The aforementioned oxide and hydroxide phases that are found in the pearlitic steel are also found in the rust of bainitic steels. The oxide and hydroxide growth formation during a corrosion attack is similar. However, the corrosion behaviors of these multi-phase bainitic steels are different. The multiphase bainitic steels consist of aggregates of sheaves of bainitic ferrite along with martensite lath and retained austenite (Figure 2). Fine cementites were also observed in the acicular bainite in the U20Mn-2 rail steel [29]. These fine cementites, which are uniformly distributed and discretely, act as cathodes, and bainitic ferrites act as anodes. In the early stage of corrosion, the governing mechanism of bainitic steels is similar to pearlitic steel. However, a large number of fine cathodic cementites along with a large area of anodic bainitic ferrite cause less severity of dissolution of anodic bainitic ferrite. This results in the shallower and smaller size of craters (Figure 6b,c) and a lower corrosion rate (Table 2 and Figure 8), compared to pearlitic steel. Simultaneously, oxide and hydroxide rusts form uniformly on the bainitic steels, resulting in better corrosion resistance.

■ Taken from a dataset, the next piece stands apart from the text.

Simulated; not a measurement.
{"formula": "GdRuO4", "space_group": "C2/c", "property": "electric field gradients and quadrupole couplings", "method": {"name": "r²SCAN", "program": "dft", "known_error": "In our tests on 74 crystals, none a known magnet or with a U, 83 quadrupole couplings lay typically 10% from the measured ones, but small ones can be far off, and in four salts with nearly degenerate d orbitals Fe's Mössbauer splittings were mostly 1.6 to 3 times too large."}, "notes": ["The gradients are for atoms at rest. Vzz is the tensor's principal value of largest size. A coupling is the size of eQVzz/h, for the isotope's tabulated quadrupole moment Q (Stone, IAEA, INDC(NDS)-0833, 2021). A site's number counts its element's sites in the structure's order.", "Spin–orbit coupling is left out, which can move the gradients at and beside Gd. In our tests it moved some heavy elements' by next to nothing, and Bi's in Bi₂Se₃ by over half.", "The gradient at Gd is less sure than the known error says: in our tests on three metals, Gd's was 0.4 to 1.6 times the measured one.", "The remaining notes are on the crystal's structure and ground state.", "r²SCAN can choose the wrong magnetic order, or give one to a crystal that really has none."], "caution": "The crystal's structure or ground state is in some doubt; see the notes after the results.", "structure": {"cell": {"a": 6.791, "b": 10.847, "c": 5.009, "beta": 127.02}, "sites": [["Gd", "4e", 0, 0.1361, 0.25], ["Ru", "4e", 0, 0.5835, 0.25], ["O", "8f", 0.146, 0.2976, 0.6566], ["O", "8f", 0.2325, 0.4611, 0.2269]], "relaxed_in": "r²SCAN", "starting_structure": "a calculated one from the Open Quantum Materials Database"}, "values": {"sites": {"Gd": {"Vzz_1e21_V_per_m2": -18.5, "asymmetry": 0.07, "isotope": "155Gd", "quadrupole_coupling_size_MHz": 570, "highest_NQR_line_MHz": 285}, "Ru": {"Vzz_1e21_V_per_m2": 3.84, "asymmetry": 0.71, "isotope": "101Ru", "quadrupole_coupling_size_MHz": 42.7, "highest_NQR_line_MHz": 11.8}, "O1": {"Vzz_1e21_V_per_m2": 7.66, "asymmetry": 0.49, "Vzz_axis": "towards a neighbouring Ru", "isotope": "17O", "quadrupole_coupling_size_MHz": 4.74, "highest_NQR_line_MHz": 1.36}, "O2": {"Vzz_1e21_V_per_m2": -7.07, "asymmetry": 0.55, "isotope": "17O", "quadrupole_coupling_size_MHz": 4.38, "highest_NQR_line_MHz": 1.25}}}, "ground_state": {"method": "r²SCAN", "program": "dft", "energy_above_hull_meV_per_atom": 51, "magnetic_order": "antiferromagnetic"}, "notes_on_the_results": {"notes": ["By Löwdin's projections, O1's p orbital along the axis of Vzz holds 1.48 electrons, and the two across it 1.67 each on average; O2's p orbital along the axis of Vzz holds 1.75 electrons, and the two across it 1.60 each on average. These counts move charge from anions to cations, so they compare only between sites with like neighbours, and to about 0.03 electron. In our tests an imbalance of under 0.2 electron followed the gradient poorly.", "The gradients are those of the magnetic state, whose order, uneven filling of the orbitals or slight distortion can give a site a gradient or an asymmetry that the structure's symmetry forbids. Where it makes a site's atoms differ, the largest is given. Vzz runs from +7.39 to +7.66 at O1. An NQR line leaves out the hyperfine field of that order, which would split it.", "The remaining notes are on the crystal's structure and ground state.", "The crystal lies 51 meV per atom above another structure of this formula, one built by analogy with a form of SmRuO₄, in space group P2_1/c.", "In its magnetic order, a distortion shifts atoms by up to 0.01 Å, which is averaged out in the structure that is given.", "Without a U, the gap in r²SCAN of a compound with moments on an open d shell can be several times too narrow.", "The ground state leaves out spin–orbit coupling, which is strong on Ru, and can change or remove the moments, and with them the order and any gap."]}, "run_times": {"this_property": ["r²SCAN single point with electric field gradients (24 atoms, 144 k-points, spin-polarised): 88 s on 16 vCPUs (AMD EPYC).", "r²SCAN single point (24 atoms, 144 k-points, spin-polarised): 1.8 min on 16 vCPUs (AMD EPYC).", "Together these used 53 vCPU-minutes."]}}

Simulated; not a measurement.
{"formula": "La2PtZn2", "space_group": "C2/m", "property": "optical response and colour of a metal", "method": {"name": "r²SCAN", "program": "dft", "known_error": "In our tests on 21 metals, its reflectance near 633 nm missed the measured one by 4 percentage points in the median, but by 19 to 28 in copper, TiN and AuAl₂, and in an earlier test by 38 in VN."}, "notes": ["The spectrum is that of independent particles, without local fields or spin–orbit coupling. The free electrons' damping isn't calculated, but taken as 0.1 eV. The transitions between bands are smeared by 0.1 eV, and their lifetimes, which would smooth peaks and dips, are left out.", "A reflectance is a flat surface's at normal incidence, and the colour is that of its mirror reflection in daylight. They and ε are means over polarisations. The film is free-standing and has that mean ε, and the sunlight is AM1.5G. The sphere is far smaller than the wavelength, and a value for a range is a mean over photon energy.", "r²SCAN misplaces the f levels of La, so the transitions from or to them are unreliable.", "The lowest plasmon is taken as the first energy at which ε₁ rises through zero with an ε₂ under 2, or under 5 if that zero is sharp. The strongest peak of energy loss can lie far higher. Over 8 eV ε₁ often grazes zero, so the plasmon can be many eV wide, and another zero could have counted. Its energy hasn't been tested against measurement."], "values": {"unscreened_plasma_energy_of_free_electrons_eV": 3.28, "least_unscreened_plasma_energy_over_polarisations_eV": 2.67, "polarisation_of_plasmon_and_onset": "in the direction in which the crystal conducts best", "lowest_plasmon_eV": 12.16, "interband_onset_eV": null, "reflectance_percent": {"450 nm": 46, "550 nm": 56, "633 nm": 67, "650 nm": 68}, "permittivity_at_633_nm": {"ε1": -10, "ε2": 12}, "interband_ε2": {"0.5 eV": 94, "0.75 eV": 56, "1 eV": 39, "1.25 eV": 31, "1.5 eV": 23, "2 eV": 11, "3 eV": 6.8, "5 eV": 5.2}, "plasmonic_quality_−ε1/ε2_at_633_nm": 0.87, "colour_CIELAB": {"L*": 80, "a*": 3, "b*": 11, "C*": 12}, "sunlight_absorbed_by_an_opaque_piece_percent": 36, "daylight_through_a_10_nm_film_percent": 39, "width_of_hyperbolic_range_eV": 0.0, "absorption_of_a_small_sphere_in_water_um2_per_um3": {"400 to 700 nm": 28, "700 to 1350 nm": 4.7}, "mean_interband_ε2_from_800_to_2500_nm": 44}, "structure": {"cell": {"a": 11.169, "b": 4.267, "c": 11.676, "beta": 117.46}, "sites": [["La", "4i", 0.0654, 0, 0.3599], ["La", "4i", 0.2054, 0, 0.1168], ["Pt", "4i", 0.2621, 0, 0.6855], ["Zn", "4i", 0.3783, 0, 0.4179], ["Zn", "4i", 0.4914, 0, 0.1137]], "relaxed_in": "r²SCAN", "starting_structure": "a calculated one from the Alexandria database"}, "ground_state": {"method": "r²SCAN", "program": "dft", "energy_above_hull_meV_per_atom": 54, "magnetic_order": "none"}, "notes_on_the_results": {"notes": ["The free electrons' plasma energy is 3.28 eV (3.7 along b, 3.4 at 8° from a and 2.7 nearly perpendicular to the ab plane). The plasmon is given for light polarised in the direction in which the crystal conducts best. That polarisation's ε₁ first rises through zero at 3.46 eV, but with an ε₂ of 7.7 that is too damped to count as a plasmon. The lowest zero that is sharp, or has little loss, is the plasmon at 12.16 eV.", "Up to 8 eV, the mean ε₂ of the transitions between bands has a local peak of 9.5 at 3.9 eV. For light polarised in the direction in which the crystal conducts best, the ε₂ of the transitions between bands is already over 1 at 0.3 eV, the lowest energy that is looked at, so no onset is given. A clear window, in which it stays under 1 just above the plasmon, is looked for only where the plasmon lies under 5 eV.", "At 633 nm, depending on the polarisation, the reflectance runs from 64 to 71%, a contrast of 6 points by the unrounded values.", "The absorption of a small sphere of it in water has no strong, clear peak between 0.5 and 5 eV, but rises to 81 μm² per μm³ by 5 eV. The sphere's plasmon needs ε₁ near −3.5 and a small ε₂.", "From 2.73 eV to 3.93 eV, ε₁ is negative for one polarisation and positive for another, and that is the widest of several such stretches. But to count as hyperbolic it has to be larger in size than ε₂ in both, and no such range is 0.05 eV wide. Within that stretch it comes nearest at 3.09 eV, where ε is −1.4 + 6.1i along b and 1.8 + 7.9i nearly perpendicular to the ab plane."]}, "run_times": {"this_property": ["r²SCAN single point with independent-particle optics (10 atoms, 288 k-points, 144-point k-mesh for the optics, 193 bands, k·p interpolation between the k-points): 59 s on 16 vCPUs (AMD EPYC)."]}}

Trends of corrosion rate obtained from the PD test and immersion test are similar, i.e., U75V > U20Mn-1 > U20Mn-2. From these results, BAT and BQ&P heat treatments resulting in multiphase bainite + martensite + retained austenite microstructure play a crucial role in the corrosion behavior of modern high-speed rail steels.

5. Conclusions

The present study investigated the corrosion behavior of pearlitic and multi-phase bainitic/martensitic steels, and the following conclusions were obtained:

• Multi-phase bainitic/martensitic steels showed slightly higher corrosion resistance than commercially pearlitic steel. The corrosion rate after week four of the immersion test is about 0.1 g cm⁻² y⁻¹ for U75V pearlitic steel, whereas it is 0.087 g cm⁻² y⁻¹ for U20Mn-1 and U20Mn-2 bainitic rail steels. The corrosion rate is reduced by ~13%. The electrochemical analysis also agreed with the tendency.
• In the case of the same elemental composition, a combination of acicular bainitic ferrite, martensite, and retained austenite, which was obtained from the bainitic quenching and partitioning (BQ&P) process, showed slightly higher corrosion resistance compared to the granular bainitic ferrite + martensite/austenite structure obtained from the bainitic austempering (BAT) process.
• Fourier transform infrared spectra and X-ray diffraction results indicated that rust after immersion test consisted of three hydroxide structures, γ-FeOOH, β-FeOOH, and α-FeOOH, and 2 oxide phases (γ-Fe₂O₃, and Fe₃O₄). The corroded surface showed that the deeper craters were noticed in the U75V steel compared to the bainitic rail steels.